When I tell people that I’m afraid of public speaking, my words are typically misinterpreted. I receive well-intentioned advice on breathing techniques and other meditation tricks. Worse, I get reassurance that I’m a really good public speaker
Delivering has never been a source of worry for me. Give me a stage and an audience, I will keep them entertained. No, the fear goes deeper.
From as long as I can remember – from our very first oral presentation at school – I was afraid, because I took public speaking seriously. Our teachers would tell us to address the class live, not read from a text. I was one of the few – if not the only one – to follow that advice, always.
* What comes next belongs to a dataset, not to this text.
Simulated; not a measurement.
{"formula": "MgAu6", "space_group": "P4/mmm", "property": "electric field gradients and quadrupole couplings", "method": {"name": "r²SCAN", "program": "dft", "known_error": "In our tests on 74 crystals, 83 quadrupole couplings of various elements lay typically 10% from the measured ones, and within 25% four times in five, though small ones can be far off."}, "notes": ["The gradients are for atoms at rest. Vzz is the tensor's principal value of largest size. A coupling is the size of eQVzz/h, for the isotope's tabulated quadrupole moment Q (Stone, IAEA, INDC(NDS)-0833, 2021). A site's number counts its element's sites in the structure's order. The gradients are calculated with harder PAW data than usual, which can change the gradients at elements other than Au by about a tenth.", "Spin–orbit coupling is left out, which can move the gradients at and beside Au. In our tests it moved some heavy elements' by next to nothing, and Bi's in Bi₂Se₃ by over half."], "caution": "Some of these results are doubtful; see the notes after them.", "values": {"sites": {"Mg": {"Vzz_1e21_V_per_m2": -0.2, "asymmetry": 0.0, "isotope": "25Mg", "quadrupole_coupling_size_MHz": 0.956, "highest_NQR_line_MHz": 0.287}}}, "structure": {"cell": {"a": 4.02, "c": 8.124}, "sites": [["Mg", "1a", 0, 0, 0], ["Au", "1b", 0, 0, 0.5], ["Au", "1c", 0.5, 0.5, 0], ["Au", "4i", 0, 0.5, 0.2565]], "relaxed_in": "r²SCAN", "starting_structure": "a calculated one from the Alexandria database"}, "ground_state": {"method": "r²SCAN", "program": "dft", "energy_above_hull_meV_per_atom": 65, "magnetic_order": "none"}, "notes_on_the_results": {"notes": ["By Löwdin's projections, Au1's d orbitals hold 9.79 electrons, and dxy + dx²−y² − (dxz + dyz)/2 − dz² is +0.04, with z along the axis of Vzz; Au2's d orbitals hold 9.81 electrons, and dxy + dx²−y² − (dxz + dyz)/2 − dz² is +0.02, with z along the axis of Vzz; Au3's d orbitals hold 9.78 electrons, and dxy + dx²−y² − (dxz + dyz)/2 − dz² is −0.02, with z along the axis of Vzz. These counts move charge from anions to cations, so they compare only between sites with like neighbours, and to about 0.03 electron. A positive imbalance makes Vzz more positive, but uneven p orbitals, which aren't counted, often outweigh it.", "At Mg, a coarser mesh of k-points may change the gradient by up to a quarter, or by 0.04 × 10²¹ V/m² where it is small.", "The remaining notes are on the crystal's structure and ground state.", "Another structure of this formula, one from our own calculations in space group C2/m, lies 64 meV per atom below the crystal."]}, "run_times": {"this_property": ["r²SCAN single point with electric field gradients (7 atoms, 2,800 k-points, 800 eV cutoff): 19 s on 16 vCPUs (AMD EPYC).", "r²SCAN single point with electric field gradients (7 atoms, 1,440 k-points, 800 eV cutoff): 52 s on 4 vCPUs (AMD EPYC).", "r²SCAN single point (7 atoms, 648 k-points): 18 s on 4 vCPUs (AMD EPYC).", "Together these used 9.7 vCPU-minutes."]}}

And I could observe the difference, in how much attention I attracted, by presenting something part-improvised on the spot.
It continues to this day: whether conferences, programs or special events, I rely on a few notes at most. Here is my theory: humans are predators. We sense fear. We smell blood. We look. If you walk on a stage without a text memorized – without an armour of pre-digested words – but alive and vulnerable – then all eyes will be on you. People will give you their attention. If you play it well, then you have a chance to be heard, and impactful. A polished discourse, by contrast, is only make believe.
So, yes, the fear comes from taking a risk – the fear of bombing, ridicule, embarrassment, and status loss, which I expose myself to by insisting on a measure of ‘aliveness’.
More precisely, the fear is of seeming deranged, and the rejection that would follow. This is the downside of genuinely wanting attention, so that I get a shot at stretching perceptions, and rewiring the brains of your audience.
To do this meaningfully, the trick is to focus not on delivery, but content. What you say, not how you say it. And here, I believe, is where the core of the fear lies. The same fear shadows my editorial work. It stems from taking language seriously.
The Chinese tradition distinguishes the feelings of fear and worry.
Worry, associated to the element Earth, is what you feel when you place a seed in the ground, and wait for it to grow. It is what you feel when your child is at school, your husband abroad, or whenever things must happen that are beyond your control.
Fear is associated with Water. It is about excess and brutal danger. It is a flooding river suddenly breaking the dyke, and wiping off in a moment the work of centuries. It is a release of tension, forces greater than the human unleashing over us. It is visions of horror.
Language holds humanity together. It is the medium that holds our social worlds, by shaping the stories and beliefs that guide our day to day decisions. Mess with it too much, and who knows what chaos will ensure. Revolutions all started with a speech.
We’re at a crossroads of history. We must urgently shift our paradigm, develop new myths and beliefs to guide our day to day decisions. We must work on minds and hearts. Language is an ideal tool to that end. But not an entirely safe one.
My work, as a writer, speaker or editor, is to rewire brains: separate concepts and ideas, bring others together, associating them with new emotions, to build new pathways connecting different planes of reality. And as I try to do that, I fear that, unwittingly, I might create a rip in the fabric of our common world, disturb old forces, and unleash a demon.